Requirement = List all the numbered steps that appear under "To run:" in the Wiki Scraper text below.

Document text =
/parsed-osrs

Tools and data from the parsed osrs wiki

Primary LanguageTypeScript

Wiki Scraper

Project to download all of the wiki page, and extract a lot of metadata from it.

THIS IS A WORK IN PROGRESS!

It's something I've used to extract some information from the wiki, but is very much not ready for production use. As I've been lacking the time to clean everything up, I'm still releasing it so it can be used by others.

If you'd like to contribute to the project, please message me on discord Anyny0#4452 in discord.gg/flipping so we can chat!
I'll be slowly working on this project so it can gather all of the information required: My end goal is to have everything be available as a json, then in a database, and expose a GraphQL endpoint where we can query anything related to OSRS from it.

CREDIT to the OSRS wiki! All of the content extracted from the wiki belongs to Jagex and the OSRS wiki team, this is only an interface to parse the data.

Usage

There are 2 environment variables you can set:
DATA_FOLDER_PATH, which will contain the resulting parsed data, and WIKI_FOLDER_PATH, which will contain the raw wiki dumped data.
They default to ./data and ./wiki-data, you will have to create the wiki-data directory to get started.

At this time, everything works through the DevService within ./src/modules/app/dev.service.ts: It defaults to dumpEverything, which will download every single wiki page, then extract all of the information from them.

Downloading all of the wiki pages take a while, so I would recommend only doing it every major update or whenevery you need the most up-to-date data. If you want to use the local files, replace this.dumpEverything() with this.extractWikiContent() within the dev service method, or adjust as you need to only dump the relevant data you need.

To run:

  1. Make sure the environment variables are set, or that the wiki-data folder exists.
  2. Adjust the dev service content to dump or extract the relevant data only
  3. Run using npm run start

Dataset extract =
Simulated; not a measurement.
{"formula": "Sr", "space_group": "Fm-3m", "property": "sound speeds, the Debye temperature, and rough estimates of the thermal conductivity", "method": {"name": "Christoffel's equation for sound, starting from the crystal as relaxed in BEEF-vdW", "program": "VASP 6.6.1", "run_in": "BEEF-vdW", "by_quantity": ["Debye temperature, longitudinal speed of sound, transverse speed of sound: BEEF-vdW, from the elastic constants"], "in_general": "The elastic constants, from strained cells in the ground state's own method, give the speeds and the Debye temperature. Cahill's model gives the conductivity of a glass, and Slack's formula a rough one for the crystal, with no scattering calculated and the anharmonicity guessed from Poisson's ratio. In our test on 51 measured crystals, with r²SCAN's elastic constants, Slack's was typically off by a factor of 2.6, either way. The ground state's own program gives the stresses. Our own scripts fit the elastic constants to them, and apply the published formulas."}, "structure": {"cell": {"a": 6.059}, "sites": [["Sr", "4a", 0, 0, 0]], "relaxed_in": "BEEF-vdW", "starting_structure": "a measured one from the Crystallography Open Database"}, "values": {"longitudinal_sound_speed_of_a_polycrystal_in_km/s": 2.61, "shear_sound_speed_of_a_polycrystal_in_km/s": 1.5, "Debye_mean_of_the_sound_speeds_in_km/s": 1.58, "highest_sound_speed_in_any_direction_in_km/s": 3.09, "lowest_sound_speed_in_any_direction_in_km/s": 0.91, "acoustic_impedance_of_a_polycrystal_in_MRayl": 6.8, "Debye_temperature_from_the_elastic_constants_in_K": 123, "least_lattice_thermal_conductivity_at_300_K_by_Cahill's_model_in_W/(m_K)": 0.21, "lattice_thermal_conductivity_at_300_K_by_Slack's_formula_in_W/(m_K)": null}, "notes_on_the_results": {"notes": ["Sound, from the elastic constants by VASP's BEEF-vdW: in a polycrystal 2.61 km/s lengthwise and 1.50 in shear, from a bulk modulus of 10.0 GPa, a shear modulus of 5.9 GPa and a density of 2.62 g/cm³. Its acoustic impedance is 6.8 MRayl.", "The three waves' speeds in km/s are 2.22, 2.07 and 2.07 along a. Over all directions they range from 0.91 to 3.09.", "Debye temperature: 123 K, from a mean speed of 1.58 km/s, which is over the single crystal's directions and weights the slowest waves most.", "Cahill's model gives 0.21 W/(m K) at 300 K for the conductivity that its lattice would have as a glass, which is roughly the least that it could have.", "In BEEF-vdW it is a metal, whose electrons carry and scatter heat, so Slack's estimate is left out."]}, "run_times": {"this_calculation": ["The learned potential PET-OMat, finite-difference Hessian to precondition DFT's relaxation, 2 runs (1 atom): 1 s each on 4 vCPUs (Intel Xeon).", "VASP, BEEF-vdW relaxation in a fixed cell for the elastic constants, 2 runs (1 atom, 19×19×19 k-mesh, 1 step): 1.9 min each on 16 vCPUs (AMD EPYC).", "Together these used 61 vCPU-minutes."]}}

Answer to this problem =
The steps are as follows:

1. Make sure the environment variables are set, or that the wiki-data folder exists.
2. Adjust the dev service content to dump or extract the relevant data only.
3. Run using npm run start.